Identity and subjugation

” Isn’t power a sort of generalized war which assumes at particular moments the forms of peace and the State? Peace would then be a form of war, and the State a means of waging it.”–Foucault, Truth and Power

Peace is the mode of surveillance through which the state wages a constant war against all people at all times using police, agents, consultants, CCTV, and so many more modules of control to act as the eyes and ears of the great panopticon we call global society. It is through the ‘gaze’ of the panopticon that the identity of the subject can be formulated, and then process of selection can begin. The sovereign may label one as enemy, for liquidation, or friend, for continuous exploitation in the camps of life under the slogan ‘arbeit macht frei ‘.

Through the mode of war that the state calls ‘peace’, and the laws, police, regulations, surveillance and nearly infinite other technik of repressive state apparatuses uses to actively wage this war, statism creates the conditions for its permanent unconditional rule. With the ungodly amount of data that we each produce, China is just the first of all states to implement the panopticon that has created the digital camps.

Through the never-ending war of ‘nationalistic peace’ under the slogan of ‘emergency’ that demands we are all labeled and tracked, our identities as enemy or friend is decided under the sovereign decision. The state of emergency is always-already ruling by the very nature of its ability to be called upon at anytime for any reason for any amount of time the sovereign deems ‘dangerous’.

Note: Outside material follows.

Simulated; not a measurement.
{"material": "amorphous Ca₃₆Al₃₃Si₃₁ oxide", "family": "silicate glasses and oxynitrides", "design": {"base": "Al", "second": "Si", "second_percent": 31, "third": "Ca", "third_percent": 36, "fourth": null, "fourth_percent": 0, "nitrogen": 0}, "nominal_atomic_percent": {"Al": 13.33, "Ca": 14.55, "O": 59.6, "Si": 12.53}, "method": "The learned potential PET-MAD-S 1.6 cooled 6 melts of about 103 atoms (starting temperature 3900 to 4100 K) at 86 to 91 K/ps, with its pressure corrected to DFT's, to 45% of their starting temperature, and then to 300 K in a few ps. r²SCAN+rVV10 then relaxed each glass's atoms and volume at 0 K. Springs kept the hot anions from pairing. So fast a quench leaves more disorder than a real glass has, and the composition may really crystallise or unmix. VASP then calculated the cells in r²SCAN+rVV10 at one k-point, without spin. A learned potential proposes how the ions follow a strain or a field, and directions in which it slides are pinned. That can leave one cell's modulus a fifth too high. The moduli are Voigt's averages, an upper bound. Neighbours are counted within 1.32 times the cation's usual distance to its three nearest anions, and their means are over the cations. The mean bond length averages each kind of bond's median. The formation energy is from the elements' crystals and molecules, with no correction. The electrons' responses are plain r²SCAN's. The spectrum is of independent electrons on a finer mesh, with the empty bands raised by HSE06's shift. Tauc's line is fitted where α is 30,000 to 200,000 per cm, and no gap is given where it ends well below the cells' lowest transitions. The index is at 633 nm, from ε∞ in a finite field, with that spectrum's dispersion.", "check_against_measurements": {"summary": "Against measurements on dense films and bulk glasses of oxides and oxynitrides, this method's mean error, and its root-mean-square error in a change, were: density 1% low and 5% (45 cases); Young's modulus 18% low and 21% (29 cases); index 1% high and 3% (34 cases); dielectric constant κ 3% low and 37% (76 cases); Tauc gap 13% low and 23% (31 cases, and 1 with no value). Over amorphous materials of all sorts, they were 1% high and 2% for 50 bond lengths, and 1% high and 13% for 53 coordination numbers. No formation energy or thermal conductivity was compared.", "properties": {"density": {"bar": "met", "least_change_taken_as_resolved": "12%"}, "Young's modulus": {"bar": "missed, with an error in a change of 21% (23% among films), against a bar of 11% and 64% for predicting no change", "least_change_taken_as_resolved": "26%"}, "refractive index": {"bar": "missed, with an error in a change of 4.1% among films, against a bar of 3.5% and 19% for predicting no change", "least_change_taken_as_resolved": "7%"}, "dielectric constant κ": {"bar": "missed, with an error in a change of 37% (45% among films), against a bar of 15% and 90% for predicting no change", "least_change_taken_as_resolved": "45%"}, "Tauc gap": {"bar": "missed, with an error in a change of 23%, against a bar of 9% and 39% for predicting no change", "least_change_taken_as_resolved": "26%"}, "mean bond length": {"bar": "missed, with an error in a change of 2.7% among films, against a bar of 2% and 22% for predicting no change", "least_change_taken_as_resolved": "4%"}, "mean coordination number": {"bar": "missed, with an error in a change of 13% (15% among films), against a bar of 10% and 69% for predicting no change", "least_change_taken_as_resolved": "17%"}}}, "density_g_per_cm3": {"mean": 2.823, "standard_error": 0.037, "cells": 6}, "youngs_modulus_gpa": {"mean": 79.833, "standard_error": 4.403, "cells": 6}, "refractive_index": {"mean": 1.637, "standard_error": 0.006, "cells": 4}, "static_dielectric_constant": {"mean": 8.469, "standard_error": 0.233, "cells": 4}, "tauc_gap_ev": {"mean": 6.041, "standard_error": 0.073, "cells": 4}, "mean_coordination": {"mean": 4.828, "standard_error": 0.05, "cells": 6}, "mean_bond_length_angstrom": {"mean": 2.028, "standard_error": 0.007, "cells": 6}, "formation_energy_ev_per_atom": {"mean": -3.223, "standard_error": 0.005, "cells": 6}, "neighbours": {"Al": {"O": {"number": 4.098, "median_distance_angstrom": 1.765}}, "Ca": {"O": {"number": 6.2, "median_distance_angstrom": 2.409}}, "O": {"Al": {"number": 0.911, "median_distance_angstrom": 1.765}, "Ca": {"number": 1.512, "median_distance_angstrom": 2.409}, "Si": {"number": 0.848, "median_distance_angstrom": 1.631}}, "Si": {"O": {"number": 4.013, "median_distance_angstrom": 1.631}}}, "spectrum": {"note": "Near and below the gap it includes the defect states that so fast a quench leaves.", "photon_energy_ev": [5.0, 5.5, 6.0, 6.5, 7.0, 7.5, 8.0, 8.5, 9.0], "epsilon_2": [0.001, 0.008, 0.036, 0.103, 0.238, 0.456, 0.774, 1.221, 1.784]}, "notes_on_the_results": {"remarks": ["HSE06's highest filled and lowest empty levels at Γ, which may be a defect's, lie 5.54, 4.93, 5.24, 5.66 eV apart in the cells. It puts the six levels on each side of the gap 1.16 eV further apart, on average, than r²SCAN does.", "Tauc's line is fitted to the cells' mean r²SCAN spectrum of independent electrons, raised by that much, where α is 30,000 to 200,000 cm⁻¹. α first reaches 10,000 cm⁻¹ at 6.25 eV and 100,000 cm⁻¹ at 7.60 eV.", "The cells' own indices are 1.645, 1.624, 1.630, 1.649, and those cells' mean density is 2.817 g/cm³."]}, "run_times": ["melt and quench on the learned potential PET-MAD-S 1.6 (with VASP's single points, to correct its pressure), 6 runs (99 to 104 atoms): 4,645 to 6,736 s each on 4 vCPUs (AMD EPYC).", "r²SCAN+rVV10 relaxation in VASP, 6 runs (99 to 104 atoms): 375 to 4,905 s each on 16 vCPUs (AMD EPYC, Intel Xeon).", "r²SCAN response to a field in VASP, 4 runs (104 atoms): 718 to 2,121 s each on 16 vCPUs (AMD EPYC, Intel Xeon).", "r²SCAN+rVV10 force constants in VASP, 4 runs (104 atoms): 505 to 817 s each on 16 vCPUs (AMD EPYC, Intel Xeon).", "r²SCAN+rVV10 elastic constants in VASP, 6 runs (99 to 104 atoms): 692 to 1,188 s each on 16 vCPUs (AMD EPYC, Intel Xeon).", "HSE06 levels in VASP, 4 runs (104 atoms): 125 to 239 s each on 16 vCPUs (AMD EPYC, Intel Xeon).", "r²SCAN optical spectrum in VASP, 4 runs (104 atoms): 528 to 834 s each on 16 vCPUs (AMD EPYC)."]}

The ability of the law to cloak the absolute nature of sovereign power that is enshrined at its center is the very predicament that puts all people outside of the law, and all government agents beyond all law. The Patriot Act is this surmised into a single law which can label any human alive as ‘enemy combatant’ thus branding their flesh with the label of death, _ Homo Sacer,_ that which ensures they will never encounter the law, just be placed outside of it. Just as important, this also creates a class of men who enforce the law, which allows for them to subjectively choose when and where to put into force the law, which can always excludes them.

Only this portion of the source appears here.